So in this, God becomes a state of mind. He will not find his way to "God" (name in lights, bowing down, doing the rituals and the holy hokey pokey) He will or will not follow his conscience in concordance with the "church". He will or will not move through life making choices that make him a better person for it. He will not ever know "Jesus", person, historical figure, spirit etc. Though it could be argued that he could attain spiritual alignment with Jesus as a state of mind, as a set of ideals. In this, Christianity becomes easier to digest for me. As a philosophy, as an ideal, something to attain I can see it. When the idea of Jesus as a roll model rather than divine savior I can indeed stomach. He was a good guy. People who run around like morons "Hating Jesus" because they hate the church make me want to smack them. Even looking at it from a literary standpoint, objectively, Jesus was a great guy. Why dog Jesus? I just can’t stand church hypocrisy. Its not that I don't believe in god; I don't believe in man. I can't just buy everything that’s being sold. I look at the people who taught me, judgmental gossips, liars and mean spirited fools. Why bother with them? Then I look at Catholicism (the faith in which I was schooled), and look at their shameful history. People STILL die for religion. It has been one of the bigger killers of man. I can't say for sure that religion has saved as many lives as it has ended, I would have to say it would be close. I may or may not believe in God, but this pathetic history of divine fuck-ups is to say the least, uninspiring. I believe we cannot know god. I also believe that power begets greed and strife and for many years the Catholic Church reigned on this planet. To believe them innocent just because history cannot tell us of the rest of their crimes is rather naive. I cannot follow them. They have no idea. You pick who you have faith in, and have faith in God because he is likely a candidate as any, but be careful when you have faith in man.

As far as licking it up...:P

I have some questions for you. Is dogmatic law retroactive? They have nearly 2000 years worth of non-believers that died between 0 and 1960. Did they all go to hell with all the unbaptized babies before we decided to fix this little logical boo-boo? It’s all just far too shaky for me. I always fall into the trap of arguing within the rules. Why poke holes? How about this; there are hundreds if not thousands of Christian denominations. Which one is the right one? There has to be a "right" denomination. They all sprouted up when people decided that they didn't believe in a certain aspect of Catholicism so they strayed. Fundamentally, that’s wrong. Which ones right? The one I believe is right is right? Does that make me god then, that I should be able to decide what god thinks or does not think? We can presume? The Catholics had it all figured out with Dogmatic law, as it was the spiritual super glue that held it all together, but now... if there is no "right" denomination, then it apparently doesn’t matter, and if it doesn’t matter, why have denominations? Why have rules and church laws? Man is imperfect, yet God puts my salvation in the hands of the corrupt... A sad thought. Perhaps it’s a test. Maybe god knew what a bloated hypocritical power mongering cow that organized religion would become, and decided to test man out to see which ones would follow the parade and which ones would decide for themselves what was fair and right. Perhaps I will start my own religion. :P

Anyway...I am done ranting now...and I am doing this in lynx cause our home network is fucked. I have no and no you can just deal with it all of you school marms out there. heheh. I am a spelling retard, I will fix it all later.

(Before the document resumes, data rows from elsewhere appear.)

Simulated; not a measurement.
{"formula": "MnCoRh2", "space_group": "P4/mmm", "property": "magnetic moments under pressure", "method": {"name": "r²SCAN, from cells of slightly less and more volume with the shape and atoms relaxed, at 0 K", "program": "dft", "known_error": "In our tests of r²SCAN on three strongly magnetic metals, the net moment's fall with pressure was within 12% of the measured one in two of them, but three times too small in YFe₂, and in 29 crystals whose d ln m/d ln V was 1 or more, another meta-GGA found no magnetic order in half, and typically differed by a factor of two in the rest."}, "notes": ["The remaining notes are on the crystal's structure and ground state.", "r²SCAN puts the magnetic metals Cr, Fe and Co too low in energy beside many of their compounds, so one that has been made can seem unstable, most of all where that element is among its competing phases.", "r²SCAN can give a metal moments that are too large, or that the real one lacks, and can choose the wrong order."], "caution": "The crystal's structure or ground state is in some doubt; see the notes after the results.", "structure": {"cell": {"a": 4.255, "c": 3}, "sites": [["Mn", "1a", 0, 0, 0], ["Co", "1c", 0.5, 0.5, 0], ["Rh", "2e", 0, 0.5, 0.5]], "relaxed_in": "r²SCAN", "starting_structure": "a calculated one from the Alexandria database"}, "values": {"log_moment_slope_with_log_volume": 0.37, "hydrostatic_bulk_modulus_GPa": 192}, "ground_state": {"method": "r²SCAN", "program": "dft", "energy_above_hull_meV_per_atom": 20, "magnetic_order": "ferromagnetic"}, "notes_on_the_results": {"notes": ["With 2% less and more volume (steps of 0.02 in ln V), and the shape and atoms relaxed, in the same magnetic order, the pressure changes by +4.02 and −3.65 GPa, which is a bulk modulus of 192 GPa. Each 1% of volume changes a by 0.33% and c by 0.33%.", "The integral of the spin density's size, which is 2.15 μB per atom, changes by −0.75% when squeezed and by +0.71% when stretched, so d ln m/d ln V is 0.37. The net moment changes by −0.052 and +0.048 μB per formula unit.", "The remaining notes are on the crystal's structure and ground state.", "The crystal's relaxation moved far from the starting structure.", "The ground state leaves out spin–orbit coupling, which is strong on Rh, and can change or remove the moments, and with them the order and any gap."]}, "run_times": {"this_property": ["r²SCAN relaxation in a fixed cell, 5 runs (4 atoms, 3,630 k-points, spin-polarised, 1 step): 9 to 12 s each on 16 vCPUs (AMD EPYC), summing to 53 s."]}}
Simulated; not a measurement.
{"formula": "KV2O4(IO3)3", "space_group": "Ima2", "property": "band gap under pressure", "method": {"name": "r²SCAN, from cells of slightly less and more volume with the shape and atoms relaxed, at 0 K", "program": "dft", "known_error": "In our tests of r²SCAN on nine mostly stiff crystals without moments, the gap's dE/d ln V was on average 1.0 eV from the measured one and its dE/dP 7 meV per GPa, though a soft crystal's error per GPa can be many times that."}, "notes": ["The slopes leave out spin–orbit coupling, which can change them.", "The remaining notes are on the crystal's structure and ground state.", "The gap in r²SCAN is typically 20 to 30% too narrow, by our tests."], "caution": "Some of these results are doubtful; see the notes after them.", "values": {"gap_slope_with_pressure_meV_per_GPa": -61.7, "gap_slope_with_log_volume_eV": 1.79, "least_direct_gap_slope_with_log_volume_eV": 1.97, "hydrostatic_bulk_modulus_GPa": 29.0}, "structure": {"cell": {"a": 13.806, "b": 10.267, "c": 8.093}, "sites": [["K", "4b", 0.25, 0.1064, 0.0047], ["V", "8c", 0.129, 0.017, 0.4594], ["I", "4b", 0.25, 0.7199, 0.2141], ["I", "8c", 0.0113, 0.2457, 0.2268], ["O", "4a", 0, 0, 0.5043], ["O", "4b", 0.25, 0.5191, 0.8795], ["O", "4b", 0.25, 0.6525, 0.4179], ["O", "8c", 0.0408, 0.1581, 0.9037], ["O", "8c", 0.1005, 0.11, 0.2551], ["O", "8c", 0.0973, 0.6597, 0.7982], ["O", "8c", 0.1496, 0.6175, 0.1309], ["O", "8c", 0.1531, 0.141, 0.5743]], "relaxed_in": "r²SCAN", "starting_structure": "a measured one from the Crystallography Open Database"}, "ground_state": {"method": "r²SCAN", "program": "dft", "energy_above_hull_meV_per_atom": 4, "band_gap_eV": 1.85, "band_gap_with_spin_orbit_eV": 1.85, "magnetic_order": "none"}, "notes_on_the_results": {"notes": ["With 2% less and more volume (steps of 0.02 in ln V), and the shape and atoms relaxed, the pressure changes by +0.62 and −0.54 GPa, which is a bulk modulus of 29.0 GPa. Each 1% of volume changes a by 0.07%, b by 0.42% and c by 0.51%.", "The r²SCAN gap changes by −34 meV when squeezed and by +38 meV when stretched, so dE/d ln V is 1.79 eV and dE/dP is −61.7 meV per GPa.", "The least direct gap changes by −37 meV when squeezed and by +42 meV when stretched, so its dE/d ln V is 1.97 eV and its dE/dP is −67.9 meV per GPa.", "A small strain leads to a lower energy, so the structure may be unstable, and these results are for it with its symmetry kept."]}, "run_times": {"this_property": ["r²SCAN relaxation in a fixed cell, 6 runs (38 atoms, 72 k-points): from 34 s (4 steps) to 2.3 min (7 steps) on 16 vCPUs, summing to 9.3 min.", "r²SCAN single point with band energies, 3 runs (38 atoms, 3×3×3 k-mesh, bands at 41 k-points): 24 to 49 s each on 16 vCPUs, summing to 1.9 min.", "Together these used 3.0 vCPU-hours."]}}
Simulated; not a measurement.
{"formula": "Sc2Ag8Zn", "space_group": "C2/m", "property": "electric field gradients and quadrupole couplings", "method": {"name": "r²SCAN", "program": "dft", "known_error": "In our tests on 74 crystals, 83 quadrupole couplings of various elements lay typically 10% from the measured ones, and within 25% four times in five, though small ones can be far off."}, "notes": ["The gradients are for atoms at rest. Vzz is the tensor's principal value of largest size. A coupling is the size of eQVzz/h, for the isotope's tabulated quadrupole moment Q (Stone, IAEA, INDC(NDS)-0833, 2021). A site's number counts its element's sites in the structure's order."], "caution": "Some of these results are doubtful; see the notes after them.", "values": {"sites": {"Sc": {"Vzz_1e21_V_per_m2": 0.39, "asymmetry": 0.41, "Vzz_axis": "towards a neighbouring Ag", "isotope": "45Sc", "quadrupole_coupling_size_MHz": 2.08, "highest_NQR_line_MHz": 0.438}, "Ag1": {"Vzz_1e21_V_per_m2": 1.4, "asymmetry": 0.8}, "Ag2": {"Vzz_1e21_V_per_m2": 4.17, "asymmetry": 0.08}, "Ag3": {"Vzz_1e21_V_per_m2": -3.05, "asymmetry": 0.65}, "Ag4": {"Vzz_1e21_V_per_m2": 3.16, "asymmetry": 0.01}, "Zn": {"Vzz_1e21_V_per_m2": -2.58, "asymmetry": 0.44, "isotope": "67Zn", "quadrupole_coupling_size_MHz": 7.62, "highest_NQR_line_MHz": 2.21}}}, "structure": {"cell": {"a": 13.327, "b": 4.763, "c": 7.287, "beta": 122.1}, "sites": [["Sc", "4i", 0.2749, 0, 0.197], ["Ag", "4i", 0.0862, 0, 0.744], ["Ag", "4i", 0.181, 0, 0.4723], ["Ag", "4i", 0.3688, 0, 0.9124], ["Ag", "4i", 0.457, 0, 0.6412], ["Zn", "2a", 0, 0, 0]], "relaxed_in": "r²SCAN", "starting_structure": "a calculated one from the Alexandria database"}, "ground_state": {"method": "r²SCAN", "program": "dft", "energy_above_hull_meV_per_atom": 73, "magnetic_order": "none"}, "notes_on_the_results": {"notes": ["At Sc, a coarser mesh of k-points changes the gradient by 9%.", "At Ag1, Ag2, Ag3, Ag4 and Zn, a coarser mesh of k-points may change the gradient by up to a quarter, or by 0.04 × 10²¹ V/m² where it is small.", "Where the asymmetry is near 1, Vzz's sign and axis say little."]}, "run_times": {"this_property": ["r²SCAN single point with electric field gradients, 2 runs (11 atoms): 15 s (525 k-points) and 36 s (1,080 k-points) on 16 vCPUs."]}}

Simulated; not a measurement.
{"formula": "CaMnOS", "space_group": "Pnma", "property": "band gap", "method": {"name": "HSE06, without phonons or spin–orbit coupling", "program": "dft", "known_error": "In our tests on 44 magnetic insulators of 3d metals, HSE06 missed the measured gap, mostly an edge of absorption, by 0.7 eV on average, and was usually too wide."}, "notes": ["Whether the gap is direct is judged in the zone of the magnetic cell, which is twice as large as the crystal's primitive cell and folds its bands.", "Excitations within a partly filled d shell can absorb light far below this gap.", "The remaining notes are on the crystal's structure and ground state.", "r²SCAN can choose the wrong magnetic order, or give one to a crystal that really has none."], "structure": {"cell": {"a": 5.754, "b": 3.765, "c": 13.37}, "sites": [["Ca", "4c", 0.2503, 0.25, 0.0856], ["Mn", "4c", 0.3421, 0.25, 0.8091], ["O", "4c", 0.1879, 0.25, 0.679], ["S", "4c", 0.257, 0.25, 0.4174]], "relaxed_in": "r²SCAN", "starting_structure": "a calculated one from the Open Quantum Materials Database"}, "values": {"band_gap_eV": 3.72, "gap_type": "direct", "least_direct_gap_eV": 3.72}, "ground_state": {"method": "r²SCAN", "program": "dft", "energy_above_hull_meV_per_atom": 0, "band_gap_eV": 2.69, "magnetic_order": "antiferromagnetic"}, "run_times": {"this_property": ["HSE06 single point with band energies (32 atoms, 16 k-points, bands at 5 k-points, spin-polarised): 41 s on 32 vCPUs (AMD EPYC)."]}}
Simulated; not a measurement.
{"formula": "EuMgZnAs2", "space_group": "P3m1", "property": "magnetic ground state among collinear orders", "method": {"name": "r²SCAN", "program": "dft", "known_error": "On compounds whose moments are Eu's in our tests, it told rightly whether a magnet has a net moment or is an antiferromagnet in 40 of 65, gave a net moment to 25 of the 51 antiferromagnets, and gave moments to all 6 that have no magnetic order. Its competing phases and elements may have used any of our builds. Put on one zero, their energies agreed within 0.13 meV per atom in nine of ten, but about one magnetic run in fifty ended in another state."}, "notes": ["The moments are spins alone, and a site's is that within a sphere whose radius is about 0.4 of its atom's shortest bond.", "A label such as As2 counts that element's sites, in the structure's order.", "The polarisation is averaged over about 0.1 eV.", "r²SCAN can make the volume of a compound of divalent Eu 5% too small.", "r²SCAN can choose the wrong magnetic order in a metal."], "caution": "Some of these results are doubtful; see the notes after them.", "structure": {"cell": {"a": 4.29, "c": 7.171}, "sites": [["Eu", "1a", 0, 0, 0], ["Mg", "1b", "1/3", "2/3", 0.378], ["Zn", "1c", "2/3", "1/3", 0.6334], ["As", "1b", "1/3", "2/3", 0.7445], ["As", "1c", "2/3", "1/3", 0.2648]], "relaxed_in": "r²SCAN", "starting_structure": "a calculated one from the Open Quantum Materials Database"}, "values": {"magnetic_order": "ferromagnetic", "kind_of_order_is_decided_in_this_method": false, "net_moment_μB_per_formula_unit": 7.0, "magnetisation_T": 0.71, "site_moments_μB": {"Eu": 6.84, "As2": -0.03}, "spin_polarisation_at_fermi_level_percent": 99, "list_of_orders": [{"order": "parallel spins", "energy_meV_per_magnetic_atom": 0}, {"order": "spins opposed in none of the Eu–Eu pairs at 4.29 Å, all at 7.17 Å and none at 7.43 Å", "energy_meV_per_magnetic_atom": 1.0}, {"order": "spins opposed in 2/3 of the Eu–Eu pairs at 4.29 Å, none at 7.17 Å and 2/3 at 7.43 Å", "energy_meV_per_magnetic_atom": 12.3}, {"order": "spins opposed in 2/3 of the Eu–Eu pairs at 4.29 Å, half at 7.17 Å and 2/3 at 7.43 Å", "energy_meV_per_magnetic_atom": 12.6}]}, "ground_state": {"method": "r²SCAN", "program": "dft", "energy_above_hull_meV_per_atom": 0}, "notes_on_the_results": {"notes": ["By their coarse meshes of k-points, the list's energies can be several meV off.", "The magnetic order is undecided, since the lowest states are too close to rank with confidence. One of them has opposed spins and no net moment, and the values are for another.", "This is the lowest state found from seven collinear starts. The list's distances and energies, per Eu, are from rougher runs with fewer k-points, on the structure relaxed from parallel spins. With the full k-points, and relaxed only where that promised a gain, the best other state lies 0.8 meV per Eu higher. The list leaves out further states, from +12.8 up.", "The minority spin has a gap of 1.22 eV, with the Fermi level within 0.05 eV of its upper edge. r²SCAN puts europium's filled 4f states too high, which often closes a gap, and then makes its magnetic order and spin polarisation unreliable. In that functional the crystal's electrons nearly fill whole bands, so the real one may well be a semiconductor."]}}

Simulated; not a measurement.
{"formula": "Sr3Pd4Ga4", "space_group": "I-43m", "property": "optical response and colour of a metal", "method": {"name": "r²SCAN", "program": "dft", "known_error": "In our tests on 21 metals, its reflectance near 633 nm missed the measured one by 4 percentage points in the median, but by 19 to 28 in copper, TiN and AuAl₂, and in an earlier test by 38 in VN."}, "notes": ["The spectrum is that of independent particles, without local fields or spin–orbit coupling. The free electrons' damping isn't calculated, but taken as 0.1 eV. The transitions between bands are smeared by 0.1 eV, and their lifetimes, which would smooth peaks and dips, are left out.", "A reflectance is a flat surface's at normal incidence, and the colour is that of its mirror reflection in daylight. They and ε are means over polarisations. The film is free-standing and has that mean ε, and the sunlight is AM1.5G. The sphere is far smaller than the wavelength, and a value for a range is a mean over photon energy. The dip is the lowest clear local minimum from 390 to 750 nm, and its place is only rough.", "The lowest plasmon is taken as the first energy at which ε₁ rises through zero with an ε₂ under 2, or under 5 if that zero is sharp. The strongest peak of energy loss can lie far higher. Over 8 eV ε₁ often grazes zero, so the plasmon can be many eV wide, and another zero could have counted. Its energy hasn't been tested against measurement."], "values": {"unscreened_plasma_energy_of_free_electrons_eV": 2.78, "lowest_plasmon_eV": 10.45, "interband_onset_eV": null, "reflectance_percent": {"450 nm": 50, "550 nm": 42, "633 nm": 65, "650 nm": 67}, "permittivity_at_633_nm": {"ε1": -7.8, "ε2": 7.7}, "dip_in_reflectance": {"wavelength_nm": 520, "reflectance_percent": 38}, "interband_ε2": {"0.5 eV": 81, "0.75 eV": 85, "1 eV": 46, "1.25 eV": 26, "1.5 eV": 21, "2 eV": 7.1, "3 eV": 7.1, "5 eV": 5.9}, "plasmonic_quality_−ε1/ε2_at_633_nm": 1.0, "colour_CIELAB": {"L*": 74, "a*": 18, "b*": -1, "C*": 18}, "sunlight_absorbed_by_an_opaque_piece_percent": 37, "daylight_through_a_10_nm_film_percent": 48, "absorption_of_a_small_sphere_in_water_um2_per_um3": {"400 to 700 nm": 29, "700 to 1350 nm": 4.8}, "mean_interband_ε2_from_800_to_2500_nm": 51}, "structure": {"cell": {"a": 7.861}, "sites": [["Sr", "6b", 0, 0.5, 0.5], ["Pd", "8c", 0.1332, 0.1332, 0.1332], ["Ga", "8c", 0.3128, 0.3128, 0.3128]], "relaxed_in": "r²SCAN", "starting_structure": "a calculated one from the Alexandria database"}, "ground_state": {"method": "r²SCAN", "program": "dft", "energy_above_hull_meV_per_atom": 15, "magnetic_order": "none"}, "notes_on_the_results": {"notes": ["The mean ε₁ first rises through zero at 0.29 eV, but with an ε₂ of 94 that is too damped to count as a plasmon. The lowest zero that is sharp, or has little loss, is the plasmon at 10.45 eV.", "Up to 8 eV, the mean ε₂ of the transitions between bands has local peaks of 91 at 0.6 eV, 11 at 2.7 eV, 6.3 at 4.8 eV and 3.8 at 7.5 eV. It is already over 1 at 0.3 eV, the lowest energy that is looked at, so no onset is given. A clear window, in which it stays under 1 just above the plasmon, is looked for only where the plasmon lies under 5 eV.", "Between 0.5 and 5 eV, a small sphere of it in water absorbs with its most prominent peak at 4.04 eV, where its cross-section for each volume is 70 μm² per μm³ and ε is −0.97 + 4.8i. The sphere's plasmon needs ε₁ near −3.5 and a small ε₂."]}, "run_times": {"this_property": ["r²SCAN single point with independent-particle optics (11 atoms, 7×7×7 k-mesh, 182 bands, k·p interpolation between the k-points): 84 s on 4 vCPUs (AMD EPYC)."]}}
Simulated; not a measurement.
{"formula": "Sc6Al2N", "space_group": "Fm-3m", "property": "orbital make-up of the electronic states", "method": {"name": "r²SCAN, with Löwdin's projections of the states", "program": "our DFT code", "known_error": "In our tests on 61 crystals, our DFT code and VASP agreed within 0.05 eV on a centre and 1 point on a share nine times in ten, but another choice of orbitals often changes a share by 10 to 60% of itself, and typically moves a centre by 0.1 eV, or by 0.3 for an early metal's d and 0.7 for a metal's p."}, "notes": ["Our DFT code projects the states on free atoms' orbitals, made orthogonal by Löwdin's method, and our own script averages over energy, so counts and shares are approximate.", "A shell's centre is the mean energy of the middle 80% of its filled states, over all its element's atoms, and its marks are the means around their 10% and 90% points. Its count includes its share of the bonds, so a formally empty shell has one too.", "What a shell has below the lowest energy that is counted, as in the 2s bands of N, O and F, is left out, so its count can be short.", "Energies are from the Fermi level, and states are counted down to −12 eV. A shell may have gaps between its marks, so its centre is a mean and needn't be a level. Weight in a distant band can pull a mark far out, and the centre too.", "Densities of states are of both spins, and are converged to about 5%, except beside narrow peaks and in dips. Those at the Fermi level are averaged over about 0.1 eV, so beside a steep edge they take in its tail.", "The rest of the states lies in shells that aren't named, such as most elements' outer s, or in no orbital, as between the atoms. Most metals' empty p shells aren't projected on, so their neighbours' counts and shares take in part of that weight.", "The d shell of Sc is wide enough to take in part of the neighbours' states, so its weight in the filled states and at the Fermi level can be too high."], "caution": "The crystal's structure or ground state is in some doubt; see the notes after the results.", "structure": {"cell": {"a": 8.867}, "sites": [["Sc", "24e", 0.2454, 0, 0], ["Al", "8c", 0.25, 0.25, 0.25], ["N", "4a", 0, 0, 0]], "relaxed_in": "r²SCAN", "starting_structure": "a calculated one from the Alexandria database"}, "values": {"filled_shells": {"Sc 3d": {"electrons_per_atom": 1.8, "centre_eV": -1.71, "lower_mark_eV": -4.9, "upper_mark_eV": -0.2}, "Al 3p": {"electrons_per_atom": 2.8, "centre_eV": -1.96, "lower_mark_eV": -3.7, "upper_mark_eV": -1.1}, "N 2p": {"electrons_per_atom": 4.2, "centre_eV": -4.81, "lower_mark_eV": -5.4, "upper_mark_eV": -3.4}}, "states_at_the_fermi_level_per_eV_per_atom": 0.9, "mean_states_per_eV_per_atom_in_ranges_from_the_fermi_level": {"−1.5 to 0 eV": 0.69, "−0.3 to 0 eV": 0.76, "0 to 0.3 eV": 1.0, "0 to 1.5 eV": 1.1}, "shares_at_the_fermi_level_percent": {"Sc 3d": 84, "Al 3p": 5, "N 2p": 1, "the rest": 9}, "states_at_the_fermi_level_per_eV_per_atom_of_its_element": {"Sc 3d": 1.14, "Al 3p": 0.2, "N 2p": 0.12}}, "ground_state": {"method": "r²SCAN", "program": "our DFT code", "energy_above_hull_meV_per_atom": 50, "magnetic_order": "ferromagnetic", "kind_of_order_is_decided_in_this_method": false}, "notes_on_the_results": {"notes": ["Within 1.5 eV of the Fermi level the density of states, per eV and atom and averaged over about 0.1 eV, is highest (1.67) at +1.45 eV. Within 1.5 eV of the Fermi level it is lowest (0.14) at −0.75 eV.", "The remaining notes are on the crystal's structure and ground state.", "The magnetic order is undecided, since the lowest states are too close to rank with confidence. DFT often gives a metal weak moments that the real one lacks, so this one's may not be real."]}, "run_times": {"this_property": ["Our DFT code, r²SCAN single point with density of states, 2 runs (9 atoms, 13×13×13 k-mesh for the density of states, spin-polarised): 16 s (7×7×7 k-mesh) and 29 s (11×11×11 k-mesh) on 16 vCPUs (AMD EPYC)."]}}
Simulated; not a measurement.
{"formula": "Y", "space_group": "Fmm2", "property": "altermagnetism and spin splitting", "method": {"name": "r²SCAN", "program": "dft", "known_error": "Its classing of a given order agreed with a second analysis for all 137 antiferromagnets in our tests, so it is as sure as the calculated order and structure."}, "caution": "The crystal's structure or ground state is in some doubt; see the notes after the results.", "structure": {"cell": {"a": 3.691, "b": 17.63, "c": 6.181}, "sites": [["Y", "4a", 0, 0, 0], ["Y", "8c", 0, 0.1641, 0.3399]], "relaxed_in": "r²SCAN", "starting_structure": "a calculated one from the Open Quantum Materials Database"}, "values": {"is_altermagnet": false, "largest_spin_moment_within_a_sphere_μB": 0.25}, "ground_state": {"method": "r²SCAN", "program": "dft", "energy_above_hull_meV_per_atom": 49, "magnetic_order": "antiferromagnetic"}, "notes_on_the_results": {"notes": ["In the calculated order, spins are opposed in half of the Y2–Y2 pairs at 3.55 Å and in half of the Y1–Y2 pairs at 3.57 Å. An element's sites are numbered as they come in the structure. The real crystal's pattern can be another.", "It isn't an altermagnet, since a translation takes one spin's atoms to the other's, which makes the two spins' bands the same at every k-point. None of the orders that were searched is one.", "The remaining notes are on the crystal's structure and ground state.", "Another structure of this formula, a measured one (COD 9010984) in space group P6_3/mmc, lies 49 meV per atom below the crystal.", "DFT often gives a metal weak moments that the real one lacks, so this one's may not be real.", "In its magnetic order, a distortion shifts atoms by up to 0.01 Å, which is averaged out in the structure that is given."]}}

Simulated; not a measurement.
{"formula": "YPd3Au4", "space_group": "I4/mmm", "property": "plasma frequency and Fermi velocity", "method": {"name": "r²SCAN", "program": "The DFT code and BoltzTraP2 26.3.1", "known_error": "In our tests on 28 metals, its plasma frequencies missed the measured ones by 13% in the median and were mostly too high, most of all in the magnets Fe and FeSn, at 1.7 and 2.6 times the measured."}, "notes": ["BoltzTraP2 interpolated the bands from 918 irreducible k-points. The sums over the Fermi surface are at 300 K, without spin–orbit coupling. The plasma frequency is Drude's, unscreened. All electrons are taken to have one mean free path λ, which isn't calculated. Correlations that make electrons heavier are left out."], "structure": {"cell": {"a": 4.137, "c": 16.309}, "sites": [["Y", "2a", 0, 0, 0], ["Pd", "2b", 0, 0, 0.5], ["Pd", "4e", 0, 0, 0.2532], ["Au", "8g", 0, 0.5, 0.1309]], "relaxed_in": "r²SCAN", "starting_structure": "a calculated one from the Alexandria database"}, "values": {"plasma_frequency_eV": 3.72, "rms_fermi_velocity_1e5_m_per_s": 4.22, "resistivity_times_mean_free_path_1e-16_ohm_m2": 17.0, "lowest_plasma_frequency_eV": 3.12, "highest_plasma_frequency_eV": 3.99, "resistivity_times_mean_free_path_along_best_axis_1e-16_ohm_m2": 14.7, "resistivity_times_mean_free_path_along_worst_axis_1e-16_ohm_m2": 24.7}, "ground_state": {"method": "r²SCAN", "program": "dft", "energy_above_hull_meV_per_atom": 52, "magnetic_order": "none"}, "notes_on_the_results": {"notes": ["The plasma frequency is 3.99 eV in the ab plane and 3.12 along c, with a root mean square of 3.72. On their own k-mesh, these sums have 0.52 states per eV and atom at the Fermi level.", "The resistivity times λ is 14.7 × 10⁻¹⁶ Ω m² in the ab plane and 24.7 along c, with a harmonic mean of 17.0.", "The remaining notes are on the crystal's structure and ground state.", "Another structure of this formula, one from Alexandria in space group Immm, lies 34 meV per atom below the crystal."]}, "run_times": {"this_property": ["r²SCAN single point with band energies, 2 runs (8 atoms, 400 k-points): 20 s (bands at 60 k-points) and 31 s (bands at 157 k-points) on 4 vCPUs (Intel Xeon).", "r²SCAN single point with band energies, 5 runs (8 atoms, 400 k-points): from 7 s (bands at 351 k-points) to 29 s (bands at 320 k-points) on 16 vCPUs, summing to 81 s.", "BoltzTraP2, band interpolation and Boltzmann transport, 4 runs (8 atoms, 5 bands): from 6 s (60 irreducible k-points) to 12 s (918 irreducible k-points) on 4 vCPUs (AMD EPYC), summing to 35 s.", "Together these used 27 vCPU-minutes."]}}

*SLURP* That’s all the licking you are gonna get, next time its the folding chair Ms. Estrada. :P

Ok, spelling fixed. :P
The other place where Vatican II addresses the hypothetical tribesman is in Lumen Gentium, chapter 2. That clearly says that we are obligated to follow God as best we can. A tribesman who has no knowledge of the historical Jesus obviously can't become a Christian. (Incidentally, this is not a new idea--it goes back at least to the 4th century.)

However, even with that "out" for tribesman, atheists, and even Unitarians, there's a lot more to it than basically being an OK guy.

I'm surprised Christians in general (and Catholics in particular) aren't taking the straightforward way out. It goes like this:

  • God knows everything about you: what you think, what you would do in every hypothetical situation.
  • Sin, as we all know, is in what you think or what you would do just as much as what you actually do.
  • So is salvation.
  • You are saved if, in a reasonable set of circumstances (like, for example, having heard The Truth), you would accept Christ's sacrifice and do your best to be good.

It seems like this is the core idea behind the Catholic view here, but they don't say it explicitly, and I've never heard a Christian say it explicitly. But it does have some scary implications: even those of us who are unable to pick the One True Faith out of the many pieces of hearsay reaching us can be saved, as long as we would accept God's sacrifice if we knew the truth of it. (Note that knowing the truth is different from hearing the truth: if you hear the truth among a pack of lies without enough information to pick it out, you don't know the truth.)